The Native Title Amendment Bill (No. 2) 2009 contains an important measure to complement and assist the agenda to close the gap by facilitating the timely provision of quality public housing and associated infrastructure.
It will facilitate the construction of housing on land in Indigenous communities which is or may be subject to native title.
The government has committed an unprecedented $5.5 billion over 10 years to address historic underfunding of housing in remote Indigenous communities.
Further, the government is determined to ensure that Indigenous communities can benefit as quickly as possible from this historic investment.
To ensure the new delivery model for Indigenous housing avoids the pitfalls of the past, secure tenure arrangements are now a requirement of all major investment in housing and other infrastructure.
This makes government responsible and accountable for effective management and maintenance of these assets.
However, some state governments have indicated that uncertainty in relation to native title can be a barrier to meeting housing and service delivery targets.
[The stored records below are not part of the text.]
# Machine-learning estimates for possibly hypothetical materials

Q: What does ML-r²SCAN give for the neutral v_O defect in triclinic V2CuAg2CaO8 (space group P-1) (O-rich)?
A: The defect formation enthalpy ΔH_f is 3.01 eV.

Q: What does ML-r2SCAN+rVV10 give for a neutral La vacancy in LaMg5Ni2 (space group Immm) (La-rich)?
A: The defect formation enthalpy ΔH_f is 3.15 eV.

Task: estimate the ML-r²SCAN result for a neutral In vacancy in Sc2In7Ga (space group P3) (In-rich).
Answer: defect formation enthalpy ΔH_f 0.16 eV

Q: What does ML-r2SCAN+rVV10 give for the neutral V_S defect in orthorhombic NiSc2S (space group Cmcm) (S-rich)?
A: The defect formation enthalpy ΔH_f is 4.81 eV.

Task: estimate the ML-r²SCAN result for the neutral V_Ge defect in orthorhombic PaGe2 (space group Cmcm) (Ge-rich).
Answer: defect formation enthalpy ΔH_f 1.48 eV

Task: estimate the ML-r²SCAN result for a neutral Te vacancy in NaGeGaTe3 (space group P3m1) (Te-rich).
Answer: defect formation enthalpy ΔH_f 1.20 eV

Q: What does ML-r²SCAN give for the neutral V_N defect in tetragonal CdBa2N2 (space group I4/mmm) (N-rich)?
A: The defect formation enthalpy ΔH_f is 0.57 eV.

Task: estimate the ML-r2SCAN+rVV10 result for the neutral V_Te defect in cubic cobalt ditelluride (space group Pa-3) (Te-rich).
Answer: defect formation enthalpy ΔH_f 1.76 eV

Q: What does ML-r²SCAN give for the neutral V_O defect in hexagonal CeK2Si3O9 (space group P6_3/m) (O-rich)?
A: The defect formation enthalpy ΔH_f is 5.02 eV.

Task: estimate the ML-r²SCAN result for the neutral V_Au defect in monoclinic AuLi4NaO4 (space group C2/m) (Au-rich).
Answer: defect formation enthalpy ΔH_f 3.88 eV

Task: estimate the ML-r²SCAN result for the neutral V_Th defect in tetragonal AlGaAuNiTh (space group P4/nmm) (Th-rich).
Answer: defect formation enthalpy ΔH_f 4.34 eV

Q: What does ML-r²SCAN give for the neutral V_Au defect in tetragonal Au4Pt2La (space group I4/mmm) (Au-rich)?
A: The defect formation enthalpy ΔH_f is 0.57 eV.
Crystal & Space group & Functional & Remark & Result \\
\hline
Co1 S48 Ti15 & Cm, #8 & ML-r²SCAN+rVV10 & - & lead of parallel spins over the best other order -1 meV per magnetic atom \\
KTaS3 & P-1 & ML-DFT (r2SCAN) & - & Young's modulus 24 GPa \\
Mn5 Mo6 & C2/m, #12 & ML-DFT (r2SCAN) & - & reflectance (650 nm) 60 % \\
Si/Si$_{0.46875}$Ge$_{0.4375}$Sn$_{0.09375}$ heterojunction, (001) orientation, at the in-plane lattice constant of Si$_{0.72}$Ge$_{0.28}$ & - & ML-HSE06 + spin-orbit coupling & - & estimated first layer's gap 0.9 eV \\
Sb4 Y2 Zn1 & P-4m2, #115 & ML-r²SCAN+rVV10 & - & highest plasma frequency 5.7 eV \\
Mn2Ru5Sb & Pbam & ML-DFT (r2SCAN) & - & volume 14 Å³ per atom \\
Pr3Si2O7Cl3 & P21 & ML-DFT (r2SCAN) & 4f levels left out & estimated least direct gap 5.4 eV \\
La2 O7 Sn2 & C2/m, #12 & ML-r²SCAN shifted to the HSE06 gap + spin-orbit coupling & - & onset of direct absorption at 1 per μm 4.6 eV \\
Cu2 Hf1 S3 & C2/m, #12 & ML-r²SCAN+rVV10 and r²SCAN & - & mean longitudinal polar phonon 31 meV \\
Ba1 Mo1 N3 Na1 & C2/c, #15 & ML-DFT (r2SCAN) & - & transverse sound speed 2.6 km/s \\
Cl1 Ga2 Ho1 O6 Ru1 & R3m, #160 & ML-r²SCAN+rVV10 & - & volume 13 Å³ per atom \\
Ca2 Ga1 Ir2 Zr3 & Cm, #8 & ML-DFT (r2SCAN) & - & daylight through a 10 nm film 31 % \\
Au8 Sb4 Sr1 & I4/m, #87 & ML-DFT (r2SCAN) & - & lowest plasma frequency 3.2 eV \\
F4 Lu1 Rb1 & P2$_1$/c, #14 & ML-DFT (r2SCAN) & - & reflectance below the gap 0.035 \\
SmPS4 & I41/acd & ML-DFT (r2SCAN) & - & longitudinal sound speed 4.5 km/s \\
SrVN & P2/c & ML-DFT (r2SCAN) & - & net magnetic moment 0.00 μB per atom \\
Approximate values from a learned model for known or invented materials.

LaO9Ra3Ru2 [Amm2] by ML-r2SCAN+U (remark: without LO-TO splitting) => maximum zone-center phonon frequency (no LO-TO splitting) 755 cm⁻¹
Bi2SrTe4 [P4/nbm] by ML-r2SCAN+rVV10 (remark: without LO-TO splitting) => maximum zone-center phonon frequency (no LO-TO splitting) 150 cm⁻¹
LuN2Sc [R-3m] by ML-DFT-r2SCAN (remark: without LO-TO splitting) => maximum zone-center phonon frequency (no LO-TO splitting) 569 cm⁻¹
Li12Hf3N9O4 [C2/m] by ML-DFT-r2SCAN (remark: without LO-TO splitting) => maximum zone-center phonon frequency (no LO-TO splitting) 1343 cm⁻¹
Cl5Cs2IrO [Cmcm] by ML-r2SCAN+rVV10 (remark: without LO-TO splitting) => maximum zone-center phonon frequency (no LO-TO splitting) 815 cm⁻¹
half-Heusler PbPtZr by ML-DFT-r2SCAN (remark: without LO-TO splitting) => maximum zone-center phonon frequency (no LO-TO splitting) 175 cm⁻¹
Mg2O4Sr [Pbcm] by ML-r2SCAN+U (remark: without LO-TO splitting) => maximum zone-center phonon frequency (no LO-TO splitting) 833 cm⁻¹
Na4LiMnOF5 [R3m] by ML-r2SCAN+U (remark: without LO-TO splitting) => maximum zone-center phonon frequency (no LO-TO splitting) 547 cm⁻¹
Nb3O6Y [P63/mcm] by ML-r2SCAN+U (remark: without LO-TO splitting) => maximum zone-center phonon frequency (no LO-TO splitting) 710 cm⁻¹
NdNi4O8 [R-3m] by ML-PBEsol+U (remark: without LO-TO splitting) => maximum zone-center phonon frequency (no LO-TO splitting) 650 cm⁻¹
Ca3O6RhY [P-3m1] by ML-r2SCAN+U (remark: without LO-TO splitting) => maximum zone-center phonon frequency (no LO-TO splitting) 628 cm⁻¹
MnNi3O12Zr4 [R-3c] by ML-r2SCAN+U (remark: without LO-TO splitting) => maximum zone-center phonon frequency (no LO-TO splitting) 709 cm⁻¹
AlBaLuSe4 [P4/nbm] by ML-r2SCAN+rVV10 (remark: without LO-TO splitting) => maximum zone-center phonon frequency (no LO-TO splitting) 398 cm⁻¹
CaSiN2 [C2] by ML-DFT-r2SCAN (remark: without LO-TO splitting) => maximum zone-center phonon frequency (no LO-TO splitting) 1013 cm⁻¹
InN4ScY2 [Pc] by ML-DFT-r2SCAN (remark: without LO-TO splitting) => maximum zone-center phonon frequency (no LO-TO splitting) 621 cm⁻¹
LaNiO [R-3m] by ML-DFT-r2SCAN (remark: without LO-TO splitting) => maximum zone-center phonon frequency (no LO-TO splitting) 409 cm⁻¹
Ge2O6Pb [P-31m] by ML-B3LYP (remark: without LO-TO splitting) => maximum zone-center phonon frequency (no LO-TO splitting) 721 cm⁻¹
Ba3VBi5As2 [P-6m2] by ML-DFT-r2SCAN (remark: without LO-TO splitting) => maximum zone-center phonon frequency (no LO-TO splitting) 224 cm⁻¹
CoAl5(BO3)6 [P-1] by ML-DFT-r2SCAN (remark: without LO-TO splitting) => maximum zone-center phonon frequency (no LO-TO splitting) 1387 cm⁻¹
zinc(II) chloride (ZnCl2) [I41/acd] by ML-r2SCAN+rVV10 (remark: without LO-TO splitting) => maximum zone-center phonon frequency (no LO-TO splitting) 339 cm⁻¹
lithium indium disulfide (LiInS2) [R3c] by ML-DFT-r2SCAN (remark: without LO-TO splitting) => maximum zone-center phonon frequency (no LO-TO splitting) 381 cm⁻¹
AlGeIn3LiSb3 [Pmn21] by ML-DFT-r2SCAN (remark: without LO-TO splitting) => maximum zone-center phonon frequency (no LO-TO splitting) 366 cm⁻¹
ZnNi3O4 [Pm-3m] by ML-r2SCAN+U (remark: without LO-TO splitting) => maximum zone-center phonon frequency (no LO-TO splitting) 491 cm⁻¹
B3N5Sc2 [P21/c] by ML-DFT-r2SCAN (remark: without LO-TO splitting) => maximum zone-center phonon frequency (no LO-TO splitting) 1452 cm⁻¹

| compound | space group | case | functional | remark | result |
|---|---|---|---|---|---|
| Pd-V compound Pd5V3 | Cmmm | - | ML-r2SCAN | - | predicted E_g 0.0 eV |
| Cd1 Li1 P1 S4 | I-4 | (100) facet | ML-r2SCAN | - | specific surface energy 0.3 J/m^2 |
| amorphous Y83Hf17 oxide | - | - | ML-r²SCAN+rVV10 | a learned potential made the glass | dens. 5.9 g/cm3 |
| GaAsSe3 | R3m | As vacancy, in the growth that favours it most | ML-r²SCAN+rVV10 with HSE06 band edges | further charges may be stable | formation energy with the Fermi level at midgap 0.0 eV |
| BaCrIO6 | P312 | - | ML-r2SCAN | - | effective mass of holes 17 m_e |
| KCuS | Pnma | Tb on Cu's site | ML-r²SCAN+rVV10 with HSE06 band edges | further charges may be stable; 4f levels left out | (1+/0) CTL above the VBM 1.7 eV |
| hexagonal Ti(0001) on top of monoclinic LuNbO4(010) | - | - | ML-r²SCAN+rVV10 with HSE06 band edges | this method failed a lab check | n-type Schottky barrier height 0.7 eV |
| B2 YbAg | - | Yb–Ag exchange defect, charge: 0 | ML-r2SCAN | - | ΔE for site exchange of a nearby atom pair 1.9 eV |
| single-layer h-BN/Nb(110) | - | - | ML-r²SCAN+rVV10 | - | work per unit area to rigidly separate the interface 1.0 J/m^2 |
| Cd2 In1 Na1 O1 S3 | I-42m | - | ML-r2SCAN | - | electron band mass 0.21 m_e |
| amorphous SiO2/HfO2 with an oxide layer of 75% Dy and 25% Y | - | - | ML-r2SCAN | a learned potential made the glass; this method failed a lab check; the HfO2 is largely crystalline | threshold voltage shift -0.39 V |
| Ca1 Cu1 O7 P2 | P21/c | - | ML-r2SCAN | without LO-TO splitting | highest phonon wavenumber at q = 0 (without LO–TO splitting) 1210 1/cm |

TiO₂ (112) (I4₁/amd) with an orthorhombic GeSe (100) overlayer
functional: ML-r2SCAN+rVV10 with HSE06 band edges
valence band offset of GeSe with respect to TiO₂: 3.18 eV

This is creating delays.
This bill introduces a new process specifically for public housing and a limited class of community facilities, including education, health and emergency services facilities.
It will apply primarily to acts of state, territory and local government bodies.
The new process strikes a balance between the urgent need for these services and the need to engage meaningfully with native title parties and protect native title rights and interests.
It also contains important safeguards to ensure genuine consultation with native title parties.
It sets in place a framework for meaningful engagement with key stakeholders in decisions about housing and other services for Indigenous communities.
The new process sets out reasonable and specific periods for comment and consultation, and provides flexibility to allow native title parties to choose the level of engagement they feel is appropriate for each individual project.
It will be subject to state and territory heritage processes.
The bill also enables the Attorney-General to prescribe how consultations with native title parties should occur, including general guidance on the issues to be included in the consultations.
This includes the capacity to set more detailed requirements such as face-to-face meetings and the provision of interpreters.
The bill also requires that reports on consultation be provided to the Attorney-General.
The Commonwealth may make these reports public, providing for public scrutiny on the new process.
Acts covered by the new process will be invalid if there is a failure to notify, provide a consultation report or observe the minimum specified time periods.
This ensures that a proper process is followed and that governments can then be certain that the investment has been validly applied.
Finally, the new process will sunset after 10 years.
The 10 year period approximates the duration of the National Partnership Agreement on Remote Indigenous Housing, under which $5.5 billion has been committed.
Conclusion
The government is determined to continue on the course of resetting the relationship between Indigenous and non-Indigenous Australians and to recognise and respect native title.
Alleviating poverty and improving housing and infrastructure in Indigenous communities is paramount to this effort.
Debate (on motion by Mr Haase) adjourned.